Look, I know it's hardly a major revelation that people -- particularly kids -- do drugs and drink at concerts. I've even written about people who have died as a result of taking MDMA at live shows. But after seeing Jay Z and Beyonce at the Rose Bowl over the weekend, I got a fresh, first-hand reminder.
The girl in front of me, Asian and I'm guessing in her late teens, was a walking This Is How Bad Drugs Can Be announcement. Slumped over, with sweat pouring down her arms from below her hair, she alternated between giving way to the full slump her body craved and forcing herself to sit up and take deep breaths. The friend with her alternated between attempting to help and rocking out when Bey and Jay performed a song she seemed to particularly like. I of course became semi fixated on the situation, on alert in case something dramatic happened, though nothing did unless you count the friend buying her some sort of a juice as dramatic.
God, how she brought me back. Not specifically to concerts, though concerts were the first places I ever experimented with drinking and drugs since they were the first places we could get to where parents weren't around. David Bowie's Serious Moonlight Tour was serious for me because it was the first time I ever smoked a cigarette. Did I even like The Stray Cats? Hell, no. But my friend Maria and I got tickets where we met these two punk boys who'd somehow smuggled liquor into the show and were kind enough to share it with us. As far as we were concerned, the concert was a success!

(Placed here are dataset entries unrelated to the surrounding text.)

Learned estimates of DFT results:

Q: What does ML-r2SCAN with HSE06's shift give for melt-quenched amorphous 70TiO$_{2}$–30ZrO$_{2}$ (mol%) (remark: a learned potential made the glass; this method failed a lab check)?
A: The refractive index at 633 nm is 2.362.

Q: What does ML-r2SCAN with HSE06's shift give for amorphous Sn39Hf33Zr28 oxide (remark: a learned potential made the glass; this method failed a lab check)?
A: The refractive index at 633 nm is 2.086.

Task: estimate the ML-r2SCAN with HSE06's shift result for amorphous La93N7 oxynitride with 21% N (remark: a learned potential made the glass; this method failed a lab check).
Answer: refractive index at 633 nm 2.273

Q: What does ML-r2SCAN with HSE06's shift give for amorphous Sr66Si21La13 oxide (remark: a learned potential made the glass; this method failed a lab check)?
A: The refractive index at 633 nm is 1.805.

Q: What does ML-r2SCAN with HSE06's shift give for amorphous Se52Zr48 oxide (remark: a learned potential made the glass; this method failed a lab check)?
A: The refractive index at 633 nm is 1.974.

Task: estimate the ML-r2SCAN with HSE06's shift result for amorphous Ge71Co29 oxide (remark: a learned potential made the glass; this method failed a lab check).
Answer: refractive index at 633 nm 1.758

Task: estimate the ML-r2SCAN with HSE06's shift result for melt-quenched amorphous Si$_{0.62}$Al$_{0.22}$Ba$_{0.16}$O$_{1.014}$N$_{0.477}$ (remark: a learned potential made the glass; this method failed a lab check).
Answer: refractive index at 633 nm 1.726

Q: What does ML-r2SCAN with HSE06's shift give for melt-quenched amorphous 62.1TiO$_{2}$–27.6Ta$_{2}$O$_{5}$–10.3Nb$_{2}$O$_{5}$ (mol%) (remark: a learned potential made the glass; this method failed a lab check)?
A: The refractive index at 633 nm is 2.246.

Task: estimate the ML-r2SCAN with HSE06's shift result for melt-quenched amorphous 44.9Al$_{2}$O$_{3}$–55.1GeO$_{2}$ (mol%) (remark: a learned potential made the glass; this method failed a lab check).
Answer: refractive index at 633 nm 1.726

Task: estimate the ML-r2SCAN with HSE06's shift result for melt-quenched amorphous 75.4Al$_{2}$O$_{3}$–19.3SiO$_{2}$–5.3CaO (mol%) (remark: a learned potential made the glass; this method failed a lab check).
Answer: refractive index at 633 nm 1.656

Task: estimate the ML-r2SCAN with HSE06's shift result for melt-quenched amorphous 64.9SiO$_{2}$–17.6B$_{2}$O$_{3}$–17.6Ta$_{2}$O$_{5}$ (mol%) (remark: a learned potential made the glass; this method failed a lab check).
Answer: refractive index at 633 nm 1.636

Task: estimate the ML-r2SCAN with HSE06's shift result for amorphous Si38C54H8 at 2.321 g/cm³ (remark: a learned potential made the glass; this method failed a lab check).
Answer: refractive index at 633 nm 2.567

Q: What does ML-r2SCAN with HSE06's shift give for amorphous Si85N11B4 at 2.387 g/cm³ (remark: a learned potential made the glass; this method failed a lab check)?
A: The refractive index at 633 nm is 4.04.

Task: estimate the ML-r2SCAN with HSE06's shift result for melt-quenched amorphous 69SiO$_{2}$–31TiO$_{2}$ (mol%) (remark: a learned potential made the glass; this method failed a lab check).
Answer: refractive index at 633 nm 1.667

Q: What does ML-r2SCAN with HSE06's shift give for amorphous Ta60Zr35Ti5 oxide (remark: a learned potential made the glass; this method failed a lab check)?
A: The refractive index at 633 nm is 2.149.

Q: What does ML-r2SCAN with HSE06's shift give for melt-quenched amorphous 53.3In$_{2}$O$_{3}$–33.3GeO$_{2}$–13.3Ta$_{2}$O$_{5}$ (mol%) (remark: a learned potential made the glass; this method failed a lab check)?
A: The refractive index at 633 nm is 2.033.

Task: estimate the ML-r2SCAN with HSE06's shift result for melt-quenched amorphous Al$_{0.62}$Si$_{0.24}$Sc$_{0.14}$O$_{0.679}$N$_{0.627}$ (remark: a learned potential made the glass; this method failed a lab check).
Answer: refractive index at 633 nm 1.935

Task: estimate the ML-r2SCAN with HSE06's shift result for amorphous Hf53Fe29Cu18 oxide (remark: a learned potential made the glass; this method failed a lab check).
Answer: refractive index at 633 nm 2.114

Task: estimate the ML-r2SCAN with HSE06's shift result for melt-quenched amorphous 37.7Al$_{2}$O$_{3}$–55.1MgO–7.2Ga$_{2}$O$_{3}$ (mol%) (remark: a learned potential made the glass; this method failed a lab check).
Answer: refractive index at 633 nm 1.684

Task: estimate the ML-r2SCAN with HSE06's shift result for amorphous Y94Ti6 oxynitride with 82% N (remark: a learned potential made the glass; this method failed a lab check).
Answer: refractive index at 633 nm 2.472

Q: What does ML-r2SCAN with HSE06's shift give for melt-quenched amorphous 87.6SiO$_{2}$–10.1Sc$_{2}$O$_{3}$–2.2B$_{2}$O$_{3}$ (mol%) (remark: a learned potential made the glass; this method failed a lab check)?
A: The refractive index at 633 nm is 1.552.

Task: estimate the ML-r2SCAN with HSE06's shift result for amorphous Ta67Y33 oxide (remark: a learned potential made the glass; this method failed a lab check).
Answer: refractive index at 633 nm 2.070

Q: What does ML-r2SCAN with HSE06's shift give for melt-quenched amorphous Si$_{0.85}$Ca$_{0.15}$O$_{1.439}$N$_{0.274}$ (remark: a learned potential made the glass; this method failed a lab check)?
A: The refractive index at 633 nm is 1.603.

Task: estimate the ML-r2SCAN with HSE06's shift result for amorphous Si85Co15 oxynitride with 62% N (remark: a learned potential made the glass; this method failed a lab check).
Answer: refractive index at 633 nm 1.910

I held it together at concerts for the most part but boy did I log some hours being that woozy, dazed girl. The time I puked in the street next to my friend's older brother's car while a kindly cop begged them to take me home. The bong hit that rendered me unable to speak, let alone remember my name (alas, it was not the only one). The first line of coke I ever did, which went up my nostril just as someone mentioned that Len Bias had died the first time he did it. (I always blamed that comment and not the coke for the fact that a few minutes later, I was nauseated and supine.) The ecstasy my boyfriend and I took at my high school prom, which somehow made me mute and paranoid while transforming everyone else into beings created solely for love and nuzzling. Oh and the real doozy -- the ketamine I snorted thinking it was cocaine (note: when your druggy friend says, "Hey, I stole some coke from my roommate, wanna do it?" it may not always be coke). It was my birthday -- my 27th I think -- and I was having a party at a bar on Fairfax. My best educated guess for what happened to me is that I went into what some affectionately call a K-hole, a state my body dealt with by positioning itself -- supine again! -- next to a dumpster in the bar's parking lot. I lay there all night as my guests enjoyed themselves inside, though those who were informed of the situation came out, wished me a happy birthday and tried to talk to me through my comatose state. It surely says something that no one seemed too shocked by the situation.
So that's what that girl reminded me of as she swayed and sweated and sighed in relief after gulping down that juice. Of course, she had a much better time at the show than the guy who got his finger bitten off after an altercation with a couple, not to mention the 10 other people arrested for public drunkenness. I left early because that's what sober non-kids do if they want to avoid trying to leave a stadium with 50,000 non-sober kids so I don't know what ended up happening to the girl in front of me. Let's just hope her bad trip's over.